For the past month or so (since the FRA outage, but that could be coincidental) the monitoring has been telling me that occasionally a request might hit the Fly Edge in IAD but then get forwarded to my app running in FRA, or vice-versa. There is nothing wrong with the apps in either location as far as I can tell, flyctl says they are happy and handling requests. The latency of the response matches up with the traffic having been tunneled across the Atlantic and back.
This happens in bursts of maybe an hour or two, and its never all requests which get forwarded to the other region, some are still handled locally. I’m wondering if it’s some form of load shedding - if CPU in one region is running hot, are requests sent to apps in other regions?

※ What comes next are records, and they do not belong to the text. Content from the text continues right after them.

{"compound": "RbTiTaO5", "space_group": "Pnma", "system": "(011) surface", "method": "ML-r2SCAN meta-GGA", "ionisation energy [eV]": 5.60}
{"compound": "orthorhombic V2Mo2O11(010) surface", "space_group": "#31", "method": "ML-r2SCAN meta-GGA", "ionisation energy [eV]": 8.15}
{"compound": "Be2SnO4", "space_group": "R-3", "system": "(11-20) surface", "method": "ML-r2SCAN+rVV10", "ionisation energy [eV]": 7.22}
{"compound": "tetragonal RbBaTaO4(201) surface", "space_group": "#129", "method": "ML-r2SCAN meta-GGA", "ionisation energy [eV]": 4.25}
{"compound": "rhombohedral Ba5HfTi4O15(01-12) surface", "space_group": "#166", "method": "ML-r2SCAN meta-GGA", "ionisation energy [eV]": 5.23}
{"compound": "monoclinic Ni2Mn3O8(100) surface", "space_group": "#12", "method": "ML-r2SCAN meta-GGA", "ionisation energy [eV]": 5.72}
{"compound": "GeNbOI2Cl2F", "space_group": "P1", "system": "(21-3) surface", "method": "ML-r2SCAN+rVV10", "ionisation energy [eV]": 6.58}
{"compound": "monoclinic RbLaCuO3(131) surface", "space_group": "#12", "method": "ML-r2SCAN meta-GGA", "ionisation energy [eV]": 3.63}
{"compound": "NaVO4", "space_group": "Imma", "system": "(001) surface", "method": "ML-r2SCAN+U+rVV10", "ionisation energy [eV]": 6.34}
{"compound": "triclinic NaGeS2(011) surface", "space_group": "#2", "method": "ML-r2SCAN meta-GGA", "ionisation energy [eV]": 5.20}
{"compound": "Sm2AlCrO6", "space_group": "Cm", "system": "(010) surface", "method": "ML-r2SCAN meta-GGA", "remark": "4f levels left out", "ionisation energy [eV]": 5.06}
{"compound": "Rb2AsH", "space_group": "Cmcm", "system": "(111) surface", "method": "ML-r2SCAN meta-GGA", "ionisation energy [eV]": 2.38}
{"compound": "rhombohedral stannous orthophosphate(11-20) surface", "space_group": "#166", "method": "ML-r2SCAN meta-GGA", "ionisation energy [eV]": 6.27}
{"compound": "orthorhombic Zn2SiSe4(100) surface", "space_group": "#62", "method": "ML-r2SCAN meta-GGA", "ionisation energy [eV]": 6.05}
{"compound": "monoclinic K4ZnSeS2(11-1) surface", "space_group": "#14", "method": "ML-r2SCAN meta-GGA", "ionisation energy [eV]": 3.42}
{"compound": "monoclinic Mg7Fe2O9(31-1) surface", "space_group": "#12", "method": "ML-r2SCAN+U+rVV10", "ionisation energy [eV]": 3.32}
{"formula": "La2N", "sg": "P-31m", "case": "neutral N vacancy, N-rich", "xc": "ML-r²SCAN", "formation energy E_f [eV]": 3.60}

crystal & space group & functional & remark & result \\
\hline
glassy Ge$_{27}$Se$_{66}$Ti$_7$ & - & ML-r2SCAN+rVV10 & a learned potential made the glass & modulus of elasticity in tension 17 GPa \\
FeWO$_3$ & P$\bar{1}$ & ML-r2SCAN+U & - & enthalpy of formation -1.8 eV atom⁻¹ \\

Formula  Method  Remark  Electron barrier [eV]
Ca$_{5}$Ge$_{3}$ on top of AlGaN$_{2}$(0001)  ML-r2SCAN with HSE06 band edges  this method failed a lab check  1.15
Zr$_{3}$Si$_{2}$ on top of AlN(0001)  ML-r2SCAN with HSE06 band edges  this method failed a lab check  2.15
Nb$_{3}$Au$_{2}$ on top of Ga$_{2}$AsP(001)  ML-r2SCAN with HSE06 band edges  this method failed a lab check  1.03
TiPt3 on BAs(001)  ML-r2SCAN with HSE06 band edges  this method failed a lab check  1.32
BePd on top of Si(110)  ML-r2SCAN with HSE06 band edges  this method failed a lab check  0.57
MgIn on top of ZnO(000$\bar{1}$)  ML-r2SCAN with HSE06 band edges  this method failed a lab check  -0.07
HfB2 on InGaP2(001)  ML-r2SCAN with HSE06 band edges  this method failed a lab check  0.71
TaV2 on InAlP2(110)  ML-r2SCAN with HSE06 band edges  this method failed a lab check  1.01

# Surrogate-model predictions for materials that may not exist (not first-principles results)

formula; symmetry; method; shear modulus [GPa]
Cs3Rb3H2Se2S4; P2/m; ML-r²SCAN+rVV10; 7.0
# ML estimates for real and hypothetical materials (not calculations)

crystal & symmetry & case & functional & remark & result \\
\hline
C₁₄H₁₈O₄ & P2₁ & migration of the hydrogen vacancy, ion charge: 2, path: the easiest & ML-r2SCAN on a learned potential's paths & - & E_m 0.6 eV \\
RbF(100) [Fm3̄m] on a TiO₂(100) [P4₂/mnm] substrate & - & - & ML-r2SCAN+rVV10 with HSE06 band edges & - & barrier height for holes going from RbF to TiO₂ 0.7 eV \\
β-Al0.5Ga1.5O3/β-Al0.75In0.5Ga0.75O3 on β-Al0.75In0.5Ga0.75O3(−201) & - & - & an ML model of a dielectric-dependent hybrid + SOC & this method failed a lab check & barrier height for electrons going from β-Al₀.₅Ga₁.₅O₃ to β-Al₀.₇₅In₀.₅Ga₀.₇₅O₃ 0.0 eV \\
SrZn11Ga & C2/m & Ga and Sr on each other's sites, charge: 0 & ML-r2SCAN & - & defect formation energy E_form of a closely spaced antisite pair 2.2 eV \\
C₁₄H₁₃TeN₂O₃ & P1̄ & - & ML-r2SCAN+rVV10 & - & hole effective mass m_h* 6 m0 \\
interface of NaTa₀.₅Sb₀.₅O₃ with SrTiO₃ on a (001) AgNbO₃ substrate & - & - & an ML model of a dielectric-dependent hybrid + SOC & this method failed a lab check & barrier height for holes going from NaTa₀.₅Sb₀.₅O₃ to SrTiO₃ -0.9 eV \\
FeN3 & Pnma & neutral Fe vacancy, Fe-rich & ML-r2SCAN & - & formation energy E_f 1.2 eV \\
MoGa₂O₆ & Pnma & - & ML-r2SCAN+rVV10 & - & hole effective mass m_h* 4 m0 \\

A fitted model's guesses for possibly hypothetical materials:

| Formula | Space group | Theory | Result |
|---|---|---|---|
| TiPdP | Pnma | ML-r2SCAN | product of resistivity and electron mean free path along the most favourable axis 21 ×10⁻¹⁶ Ω m² |
| orthorhombic F₆PdTh | Cmme, #67 | ML-r²SCAN shifted to the HSE06 gap | νd 40 |
| RbCs2OCl | P-1 | ML-r²SCAN+rVV10 shifted to the HSE06 gap | birefringence at 589 nm 0.07 |
| hexagonal AuLa₆Sn₂ | P-62m, #189 | ML-r2SCAN | transverse elastic wave velocity vt 1.6 km/s |
| Ag₃AsSe₃ (11-20) [R3c] with a CoAsS (010) [Pca2₁] overlayer | - | ML-r²SCAN+rVV10 with HSE06 band edges | conduction band offset of CoAsS with respect to Ag₃AsSe₃ -0.3 eV |
| hexagonal C₃Ga₅N | P6₃mc, #186 | ML-r2SCAN | effective longitudinal optical phonon frequency 68 meV |
| CaPuS3 | Pnma | ML-r²SCAN+rVV10 | volume per atom 24 A^3/atom |
| tetragonal AlBa₂Ga₃Ge₄ | P-4m2, #115 | ML-r2SCAN | interband part of Im ε(ω) at a photon energy of 2 eV 22 |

# Learned estimates of DFT results for materials that may not exist

Compound; Theory; Mass density [g cm⁻³]
amorphous Ga31Se43S26; an ML model of a learned potential; 4.0
amorphous As75Al25 oxynitride with 13% N; an ML model of a learned potential; 3.6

cubic iron (Fe) (I-43m, #217), dilute Sn solute by ML-r²SCAN => E<sub>sol</sub> relative to the pure solute element 0.69 eV
1L-GaSe supported on Ru(0001) by ML-r²SCAN+rVV10 => unrelaxed separation energy per unit area 1.14 J/m²
triclinic BeTi<sub>9</sub>N<sub>9</sub> (P-1, #2), (001)-oriented surface by ML-r²SCAN => vacuum work function 2.92 eV
monoclinic NaAgSn<sub>2</sub>As<sub>2</sub>O<sub>10</sub> (C2/c, #15) by ML-HSE06 => electronic part of the relative permittivity (ε<sub>el</sub>) 3.22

- β-Al0.75In0.5Ga0.75O3/β-AlGaO3 on β-In0.25Ga1.75O3(−201): an ML model of a dielectric-dependent hybrid + spin-orbit coupling (remark: this method failed a lab check) valence band discontinuity ΔE_v (positive if higher in β-Al0.75In0.5Ga0.75O3) 0.35 eV
- monoclinic CoNb2S6 (space group C2/m): ML-r2SCAN+rVV10 formation energy from the elements -0.93 eV/atom
- orthorhombic K2Zn3SiAs4 (space group Ibam), neutral missing K atom (v(K)), μ_K at the K-rich limit: ML-r2SCAN+rVV10 formation energy 2.24 eV
- HfTe2 contact to monolayer GeS: ML-r2SCAN+rVV10 with HSE06 band edges (remark: this method failed a lab check) Φ_Bn 1.72 eV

Or is it a bug in the Edge to App routing?
If it helps, these are headers from one such cross-continental response just now:
server Fly/5369a69b (2022-02-23)
date Fri, 25 Feb 2022 12:47:24 GMT
x-fly-edge-region iad
x-fly-app-region fra
fly-request-id 01FWREQXJY00CMQ5RA38V7CR6A-iad
I’m resurrecting this old thread because I’m seeing this happen again. It’s been solid since this fix was put in place, with only very occasional inter-region routing which I am putting down to a “disturbance in force”.
But my monitoring starting alerting again about 12 hours ago, with all checks which run from Germany correctly hitting the FRA Edge node, but about 50% of those routing to the App in IAD instead of FRA.
flyctl status looks fine, the app is healthy in both locations with no restarts. These are the headers from one response:
server Fly/253cbbff (2022-03-23)
date Tue, 29 Mar 2022 07:36:38 GMT
x-fly-edge-region fra
x-fly-app-region iad
fly-request-id 01FZA9NW2AMWK9W96CNANFNHG8-fra
It’s intermittent too. In all cases, the alert resolves itself on the next test run, only to happen again a few minutes later.
I’m still seeing this - it’s been happening for 36 hours now, and it looks like approximately a third of the requests from my monitoring which hit the FRA edge location are reaching my app in IAD and not FRA, and the latency figures match up with this.
The headers of the most recent occurrence:
server Fly/253cbbff (2022-03-23)
date Wed, 30 Mar 2022 08:01:38 GMT
x-fly-edge-region fra
x-fly-app-region iad
fly-request-id 01FZCXGBPBJQAKWZ8D24DHF6CV-fra
Thanks for the update. I haven’t seen any change, it’s still happening, most recently:
server Fly/253cbbff (2022-03-23)
date Wed, 30 Mar 2022 17:01:39 GMT
x-fly-edge-region fra
x-fly-app-region iad
fly-request-id 01FZDWD5DXY0GE3H2TMT2CS7AT-fra
Going forward, is it useful for me to post in this thread if I see it happen in the future? Or are you already aware when it happens and just need time to investigate the permanent fix?